Remaking a classic that was swamped in controversy the first time around creates a certain set of expectations, with Rod Lurie’s 2011 version of Straw Dogs pushing the boat so far out that the 2011 film’s attempts to recreate such lightning in a bottle backlash felt nothing more than listless and manufactured.
Audiences had become increasingly desensitized to violence and graphic scenes in the 30 years since Sam Peckinpah’s original that turned into a blaze of publicity and severe edits just to secure a theatrical release, ultimately ending with the psychological thriller securing a reputation as one of the best entries in the filmography of one of cinema’s finest-ever directors.
The second stab at adapting Gordon Williams’ novel The Siege of Trencher’s Farm had a lot to live up to, then, but it resolutely failed to even trouble critics or the box office. A Rotten Tomatoes score of 43 percent, an audience average of 34 percent, and only $11 million in ticket sales on a $25 million budget only served to underline the futility of the exercise.
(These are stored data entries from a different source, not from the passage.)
First-principles data

MnPd2Al4 (space group R-3m), on the lattice of MnNi2Al4 | HISS | net magnetic moment μ 0.52 μB per atom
Computed values

At the PBE+U level, ErEu₂Rh₂Ge₂ (Pbcm) shows a formation enthalpy of -0.73 eV/atom.

At the PBEsol level, a 2D form of TiVZrS₆ shows a work function Φ of 5.74 eV.

According to PBE+D3(BJ), ZrMo₃S₈ (Pmm2) has a volume of 18.1 A^3/atom.

According to LDA, Sn₃Ge₃N₈ (Pm) ((001) in-plane biaxial strain of -3%) has an average electron effective mass of 0.20 m_0.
DFT results

Calculations on C8H8ClN3O5Ru (P-1) with r2SCAN+rVV10 yield a mean Bader charge on ruthenium atoms of 1.14 e, a mean Bader charge on carbon atoms of 0.81 e, a mean Bader charge on oxygen atoms of -1.10 e, a mean Bader charge on nitrogen atoms of -1.09 e, a mean Bader charge on hydrogen atoms of 0.22 e and a mean Bader charge on chlorine atoms of -0.62 e.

[SevenNet-l3i5 (machine-learned potential)] MnFeCo3Ni3 (P-4m2), -3% biaxial strain in the (001) plane, other dimensions held: strain energy per atom = 26.88 meV atom⁻¹, avg. in-plane stress (+ = tension) = -13.64 GPa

Computed values

Formula	Symmetry	System	Theory	Atomic volume [A^3/atom]	experiment
RuGe2	P4/mmm	-	OFR2	16.0	-
Zr3Ti3CoSeS	P-6	-	r2SCAN+rVV10	16.6	-
tetragonal CaTiO3 perovskite	-	uniaxial strain ∥ [110]: +1.5%	SOGGA11	11.7	unstrained CaTiO3 (I4/mcm): volume = 11.76 Å³/atom (298 K, diffraction)
Ni8In	I4/mmm	FM spin arrangement	r²SCAN	11.5	-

Alexander Skarsgård does give a menacing turn as the former boyfriend of Kate Bosworth’s happily married Amy, and James Woods is on reliably scene-stealing form, but the brutal set pieces that defined Peckinpah’s Straw Dogs can’t help but feel tame in an era where the torture porn fad was only just starting to die out.
In the end, the remake came and went without making a splash, but it has at least made a return to the spotlight on streaming, with FlixPatrol revealing Straw Dogs as one of ViaPlay’s most popular titles this weekend. You have to be in a certain frame of mind to enjoy Straw Dogs, but you’d struggle to enjoy Lurie’s version whatever the weather.